The consultation will run for a period of 12 weeks, closing at midnight on 21 July 2025, with stakeholders invited to submit responses via an online form.
A revision of the current structure of remote gambling duties is due, as online gambling has become the dominant form of gambling participation, generating £6.9bn in Gross Gambling Yield (GGY) annually.
As such, the UK government will review options to merge the three existing tax categories — Remote Gaming Duty, General Betting Duty, and Pool Betting Duty — into the single standard of Remote Betting and Gaming Duty (RBGD).
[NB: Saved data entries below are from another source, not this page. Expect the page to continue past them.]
Relaxed structures: Ba2CdTeO6

One point defect at a time was put into Ba2CdTeO6: O vacancy; Ba vacancy; Cd-on-Ba antisite. The perfect cell has 30 atoms. Its lattice was held, and the atoms relaxed.

Ba2CdTeO6 (Fm-3m), relaxed in r2SCAN:
{"group": "Fm-3m", "cell": {"a": 8.371}, "sites": [["Ba", "8c", 0.25, 0.25, 0.25], ["Cd", "4a", 0, 0, 0], ["O", "24e", 0, 0, 0.2694], ["Te", "4b", 0, 0, 0.5]]}

Ba2CdTeO6 (Fm-3m), relaxed in r2SCAN+D3(BJ):
{"group": "Fm-3m", "cell": {"a": 8.342}, "sites": [["Ba", "8c", 0.25, 0.25, 0.25], ["Cd", "4a", 0, 0, 0], ["O", "24e", 0, 0, 0.2691], ["Te", "4b", 0, 0, 0.5]]}

A neutral O vacancy in Ba2CdTeO6 (Fm-3m), 30-atom cell, relaxed in r2SCAN:
29
Lattice="0 4.1857 -4.1857 0 4.1857 4.1857 12.5571 0 4.1857" pbc="T T T"
O 4.145 4.186 -2.196
O 0.065 4.186 -1.951
O 4.145 1.99 0
O 0.065 2.235 0
Te 0.041 4.186 0
O 1.943 4.186 0
Cd 4.212 4.186 0
O 6.476 4.186 0
Te 8.384 4.186 0
O 10.317 4.186 0
Cd 12.543 4.186 0
O 0.065 6.137 0
O 4.145 6.382 0
O 8.405 4.186 1.937
O 0.065 4.186 1.951
Ba 2.151 2.093 2.093
Ba 6.203 2.093 2.093
Ba 10.445 2.093 2.093
Ba 2.151 6.279 2.093
Ba 6.203 6.279 2.093
Ba 10.445 6.279 2.093
O 4.145 4.186 2.196
O 8.405 1.937 4.186
Te 4.048 4.186 4.186
O 6.002 4.186 4.186
Cd 8.306 4.186 4.186
O 10.676 4.186 4.186
O 8.405 6.434 4.186
O 8.405 4.186 6.434

A neutral O vacancy in Ba2CdTeO6 (Fm-3m), 30-atom cell, relaxed in PBEsol:
29
Lattice="0 4.1679 -4.1679 0 4.1679 4.1679 12.5037 0 4.1679" pbc="T T T"
O 4.107 4.168 -2.175
O 0.073 4.168 -1.96
Cd 0.002 0 0
O 4.107 1.993 0
O 0.073 2.208 0
Te 0.045 4.168 0
O 1.956 4.168 0
Cd 4.197 4.168 0
O 6.43 4.168 0
Te 8.35 4.168 0
O 10.29 4.168 0
O 0.073 6.128 0
O 4.107 6.342 0
O 8.367 4.168 1.946
O 0.073 4.168 1.96
Ba 2.13 2.084 2.084
Ba 6.181 2.084 2.084
Ba 10.403 2.084 2.084
Ba 2.13 6.252 2.084
Ba 6.181 6.252 2.084
Ba 10.403 6.252 2.084
O 4.107 4.168 2.175
O 8.367 1.946 4.168
Te 4.038 4.168 4.168
O 5.992 4.168 4.168
Cd 8.282 4.168 4.168
O 10.614 4.168 4.168
O 8.367 6.39 4.168
O 8.367 4.168 6.39

A neutral O vacancy in Ba2CdTeO6 (Fm-3m), 30-atom cell, relaxed in r2SCAN+D3(BJ):
29
Lattice="0 4.171 -4.171 0 4.171 4.171 12.5129 0 4.171" pbc="T T T"
O 4.129 4.171 -2.188
O 0.064 4.171 -1.947
Cd 0 0 0
O 4.129 1.983 0
O 0.064 2.224 0
Te 0.04 4.171 0
O 1.939 4.171 0
Cd 4.198 4.171 0
O 6.451 4.171 0
Te 8.356 4.171 0
O 10.287 4.171 0
O 0.064 6.118 0
O 4.129 6.359 0
O 0.064 4.171 1.947
O 8.375 4.171 1.933
Ba 2.143 2.085 2.085
Ba 6.182 2.085 2.085
Ba 10.411 2.085 2.085
Ba 2.143 6.256 2.085
Ba 6.182 6.256 2.085
Ba 10.411 6.256 2.085
O 4.129 4.171 2.188
O 8.375 1.933 4.171
Te 4.024 4.171 4.171
O 5.98 4.171 4.171
Cd 8.273 4.171 4.171
O 10.634 4.171 4.171
O 8.375 6.409 4.171
O 8.375 4.171 6.409

A neutral Ba vacancy in Ba2CdTeO6 (Fm-3m), 30-atom cell, spin-polarized, relaxed in r2SCAN:
{"group": "I-4m2", "cell": {"a": 5.919, "c": 25.114}, "sites": [["Ba", "2d", 0, 0.5, 0.75], ["Ba", "4f", 0, 0.5, 0.0857], ["Ba", "4f", 0, 0.5, 0.5816], ["Cd", "2a", 0, 0, 0], ["Cd", "4e", 0, 0, 0.3293], ["O", "4e", 0, 0, 0.0888], ["O", "4e", 0, 0, 0.2415], ["O", "4e", 0, 0, 0.423], ["O", "8g", 0.2304, 0.2304, 0.5], ["O", "16j", 0.2227, 0.2367, 0.8374], ["Te", "2b", 0, 0, 0.5], ["Te", "4e", 0, 0, 0.1661]]}

A neutral Ba vacancy in Ba2CdTeO6 (Fm-3m), 30-atom cell, spin-polarized, relaxed in PBEsol:
{"group": "I-4m2", "cell": {"a": 5.894, "c": 25.007}, "sites": [["Ba", "2d", 0, 0.5, 0.75], ["Ba", "4f", 0, 0.5, 0.086], ["Ba", "4f", 0, 0.5, 0.582], ["Cd", "2a", 0, 0, 0], ["Cd", "4e", 0, 0, 0.3289], ["O", "4e", 0, 0, 0.088], ["O", "4e", 0, 0, 0.2417], ["O", "4e", 0, 0, 0.4224], ["O", "8g", 0.232, 0.232, 0.5], ["O", "16j", 0.2238, 0.2398, 0.8385], ["Te", "2b", 0, 0, 0.5], ["Te", "4e", 0, 0, 0.1661]]}

A neutral Ba vacancy in Ba2CdTeO6 (Fm-3m), 30-atom cell, spin-polarized, relaxed in r2SCAN+D3(BJ):
{"group": "I-4m2", "cell": {"a": 5.899, "c": 25.026}, "sites": [["Ba", "2d", 0, 0.5, 0.75], ["Ba", "4f", 0, 0.5, 0.0856], ["Ba", "4f", 0, 0.5, 0.5815], ["Cd", "2a", 0, 0, 0], ["Cd", "4e", 0, 0, 0.3294], ["O", "4e", 0, 0, 0.0887], ["O", "4e", 0, 0, 0.2417], ["O", "4e", 0, 0, 0.4228], ["O", "8g", 0.2307, 0.2307, 0.5], ["O", "16j", 0.2231, 0.237, 0.8373], ["Te", "2b", 0, 0, 0.5], ["Te", "4e", 0, 0, 0.1662]]}

A neutral Cd-on-Ba antisite in Ba2CdTeO6 (Fm-3m), 30-atom cell, relaxed in r2SCAN (doubtful: the cell's symmetry or starting geometry may have kept it from a lower structure):
{"group": "I-4m2", "cell": {"a": 5.919, "c": 25.114}, "sites": [["Ba", "2d", 0, 0.5, 0.75], ["Ba", "4f", 0, 0.5, 0.0857], ["Ba", "4f", 0, 0.5, 0.5834], ["Cd", "2a", 0, 0, 0], ["Cd", "2c", 0, 0.5, 0.25], ["Cd", "4e", 0, 0, 0.3325], ["O", "4e", 0, 0, 0.0914], ["O", "4e", 0, 0, 0.2448], ["O", "4e", 0, 0, 0.4229], ["O", "8g", 0.2308, 0.2308, 0.5], ["O", "16j", 0.228, 0.2336, 0.169], ["Te", "2b", 0, 0, 0.5], ["Te", "4e", 0, 0, 0.1688]]}

A neutral Cd-on-Ba antisite in Ba2CdTeO6 (Fm-3m), 30-atom cell, relaxed in PBEsol (doubtful: the cell's symmetry or starting geometry may have kept it from a lower structure):
{"group": "I-4m2", "cell": {"a": 5.894, "c": 25.007}, "sites": [["Ba", "2d", 0, 0.5, 0.75], ["Ba", "4f", 0, 0.5, 0.0858], ["Ba", "4f", 0, 0.5, 0.5831], ["Cd", "2a", 0, 0, 0], ["Cd", "2c", 0, 0.5, 0.25], ["Cd", "4e", 0, 0, 0.3326], ["O", "4e", 0, 0, 0.0906], ["O", "4e", 0, 0, 0.2452], ["O", "4e", 0, 0, 0.4223], ["O", "8g", 0.2325, 0.2325, 0.5], ["O", "16j", 0.2299, 0.2352, 0.1687], ["Te", "2b", 0, 0, 0.5], ["Te", "4e", 0, 0, 0.1685]]}

A neutral Cd-on-Ba antisite in Ba2CdTeO6 (Fm-3m), 30-atom cell, relaxed in r2SCAN+D3(BJ) (doubtful: the cell's symmetry or starting geometry may have kept it from a lower structure):
{"group": "I-4m2", "cell": {"a": 5.899, "c": 25.026}, "sites": [["Ba", "2d", 0, 0.5, 0.75], ["Ba", "4f", 0, 0.5, 0.0857], ["Ba", "4f", 0, 0.5, 0.5835], ["Cd", "2a", 0, 0, 0], ["Cd", "2c", 0, 0.5, 0.25], ["Cd", "4e", 0, 0, 0.3325], ["O", "4e", 0, 0, 0.0913], ["O", "4e", 0, 0, 0.2449], ["O", "4e", 0, 0, 0.4228], ["O", "8g", 0.2311, 0.2311, 0.5], ["O", "16j", 0.2282, 0.234, 0.169], ["Te", "2b", 0, 0, 0.5], ["Te", "4e", 0, 0, 0.1688]]}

The consultation will not consider feedback on the rate of tax applied to the Remote Betting & Gaming Duty (RBGD) – prioritising technical feedback on its alignment and applicability.
The current structure taxes Remote Gaming Duty (covering online slots, games, poker, and bingo) at 21% of gross profits, charged on a place of consumption (POC) basis.
HMRC applies a three-tier charge for General Betting Duty: 15% for fixed-odds bets, 10% for sports spread bets, and 3% for financial spread bets.
Pool Betting is taxed at 15% of gross profits, a charge solely applied to sports pools, as HMRC excludes charges on horse racing and greyhound pools.
The new system will apply a single tax rate using the POC principle, aligning all charges under a unified format to simplify Remote Gambling tax duties for HMRC and related parties.
Since 2014, all remote gambling (online) has been taxed on a POC basis — if the customer is in the UK, the operator must pay UK gambling taxes, regardless of the business’s preferred domicile.
HMRC states that it will consider feedback to modernise the structure of remote gambling:
“The tax system needs to keep pace with the developments and innovation that have seen the UK-facing remote gambling sector change significantly in recent years.
“The government believes that the time is now right to consider further reform to create a modern and coherent tax system that is simpler to use for the UK-facing remote gambling industry.”
A proposed increase in industry taxes was rejected by Chancellor, Rachel Reeves, in the Autumn Budget of 2024.
The Chancellor rejected proposals by Think Tanks to apply a “polluter pay principle” on UK gambling licences, in lieu of the forthcoming compliance changes of the Gambling Review. The Budget confirmed that HMRC would review the tax framework for remote gambling by 2026.